May 2019 Temperature Outlook: Cool in Central U.S. and Northeast
Apr 30, 2019 07:41AM
● By Editor
By Linda Lam of weather.com - April 28, 2019
Cool conditions are expected in the north-central U.S. and parts of the Northeast in May, while the Southeast and West will continue the trend of warmer-than-average temperatures.
Areas that may see temperatures the most above average include much of the Florida Peninsula, as well as far southwestern Washington, western Oregon and northwestern California, according to an outlook released Monday by The Weather Company, an IBM Business.
The Southeast will also generally see above-average conditions, with areas into parts of the mid-Atlantic and Ohio Valley likely to see near-average or slightly above-average temperatures.

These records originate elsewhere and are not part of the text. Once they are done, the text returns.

| crystal | symmetry | functional | result |
|---|---|---|---|
| MgNiAl4 | Pmma, orthorhombic | DFT (r2SCAN) | density 3.27 g/cm³; energy above competing phases -2 meV/atom; cohesive energy 3.74 eV/atom; states at Fermi level 0.28 per eV per atom |
| Cu2InAlTe4 | I-4, tetragonal | DFT (r2SCAN) | density 5.61 g/cm³; energy above competing phases 3 meV/atom; cohesive energy 3.25 eV/atom |
| Ba2CdSe3 | Pnma, orthorhombic | r²SCAN+rVV10 | density 5.56 g/cm³; energy above competing phases -30 meV/atom; cohesive energy 4.18 eV/atom |
| YCu4Si3 | P4/mmm | DFT (r2SCAN) | density 5.96 g/cm³; energy above competing phases 38 meV/atom; cohesive energy 4.59 eV/atom; states at Fermi level 0.29 per eV per atom |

Below-average temperatures, however, are anticipated from parts of the northern Plains into the northern Great Lakes and northern New England. The central U.S. and the Northeast is expected to experience near or slightly-below-average temperatures.
In April, the central U.S. has seen periods of below-average temperatures, and this trend may continue into May.
"We've made further cooler changes to the May forecast across the northern Plains into the Northeast U.S. given reasonably strong agreement between the medium-range models and the various statistical and climate model forecasts for May," said Dr. Todd Crawford, chief meteorologist at The Weather Company.
The medium-range models show an upper-level pattern that will be favorable for chilly conditions across much of the northern tier of the U.S. through at least early May.
Crawford also noted that there are indications that a more sustained flow of colder air will be found in the northern U.S. in May compared to April.
Keep in mind, this is the overall average trend for the month, and an individual cold front or an upper ridge of high pressure can lead to a period of colder or warmer weather, respectively.
May's Average Temperatures
Temperatures average in the 80s across the South in May, which suggests above-average temperatures in the Southeast could be very warm. However, those in the southern Plains, where slightly cooler-than-average temperatures are possible, might get a break from the heat.
Average highs across the northern tier are in the 60s in May, so there could be a cool feel to the month in areas where below-average temperatures emerge.
Morning lows can still be chilly in May, especially in parts of the higher elevations of the West, as well as from northeastern Minnesota into far northern New England, where lows average in the 30s.
Colder-than-average temperatures from the upper Midwest to northern New England could lead to more of a winter or early-spring feel at times. However, above-average temperatures in the West may result in a mild start to the day.
Average lows are in the 50s and 60s across the South, and warmer-than-average conditions there would make it feel more like summer than late spring.